However, Puppet Shakespeare is much more than an extended joke. Founded in 2012 by a trio of Marymount College theatre arts grads, the troupe has a lofty goal: to bring the Bard back to the masses where he belongs.

"Shakespeare wrote for the groundlings covered in dirt, not the kings and queens," says company cofounder A.J. Coté, who designs all the puppets and plays multiple puppet characters onstage. "Now his plays have become these hoity-toity things you're supposed to read in high school and then forget. But so much of his stuff is so f---ing funny and dirty and raunchy. We accentuate all that to make his poetry more accessible to today's audiences."

Puppet Shakespeare was actually inspired by a (comparatively) traditional mounting of Hamlet by the American Globe Theatre that Coté and fellow cofounder Ryan Rinkel were involved in. "It was so funny and the cast had such fun with the language," Rinkel says. "We kept saying that the guy who played Polonius was 'such a Muppet.' And then we thought, 'Wait, what if we just did Hamlet with puppets?'" That tragedy became their inaugural show, and then came Romeo and Juliet. But Titus is the company's most ambitious production to date. It's the first time they're working Off-Broadway (thanks in large part to co-founder Shane Snider's rock star dad, Dee Snider of Twisted Sister, who's coproducing), and everything is being realized on a heightened scale, especially the puppets and the performances.

That over-the-top quality suits Titus. The revenge saga is often called Shakespeare's worst play and is definitely his most nauseating, filled with rape, murder and the amputation of many body parts. "If you try to do it seriously, you can't," says Rinkel, who also directs. "I mean, Titus gets his hand chopped off and then turns around and does a soliloquy!" "It's very Quentin Tarantino Kill Bill," adds Coté. "If you do everything hyper-realistically, it's not going to work. Just look at the recent production at the Globe Theatre in London. People were fainting and puking in the aisles. Hopefully nobody gets sick at our show." (Unless they're sickened at the site of cotton stuffing guts and Silly String blood, probably not.)

Streamlined to a pair of taut acts and clocking in at under two hours, Titus features a lot of adlibbing, but it's not a free-verse-for-all. "Ryan always says the improv needs to inform the Shakespeare," says Coté. "There are certain places in the script where we know it's going to happen. He wants us to have ownership of the show and the freedom to experiment throughout the run."

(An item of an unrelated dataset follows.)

Calculated properties

With r2SCAN+rVV10, we obtain for wurtzite ZnO with 50% Mg on the cation sublattice ((0001) film at -2% biaxial strain, one quasi-random Zn24Mg24O48 cell, single domain) an electronic (clamped-ion) part of the piezoelectric coefficient e33 of -0.45 C m⁻², an e33 − e33^(0), with e33^(0) the clamped-ion term of 1.66 C m⁻² and a clamped-ion elastic constant C33 of 316 GPa.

"But we all love Shakespeare," Rinkel is quick to add. "We don't want to go too far. We try to keep what works and throw out what doesn't. It's constantly evolving." One of the show's most morbidly funny moments came out of a rehearsal improv of the scene when Titus' daughter Lavinia (who's been raped and had her tongue cut out and hands hacked off) tries to tell her family the identity of her attackers. "It's a ridiculous plot device really," Rinkel says. "In the script nine months have passed, and she hasn't found some way to tell them in all that time? We decided to play up that joke." Played by a Muppet-like puppet with a bright-red face and blonde curls, Lavinia mumbles desperately and gesticulates wildly, and she even shows her father and uncle that her rapists' names somehow happen to be written on a chalkboard behind them... but they still don't get it. "At one point we thought she might punch the wall and start bleeding and write their names in blood," Coté says. "But we decided against that."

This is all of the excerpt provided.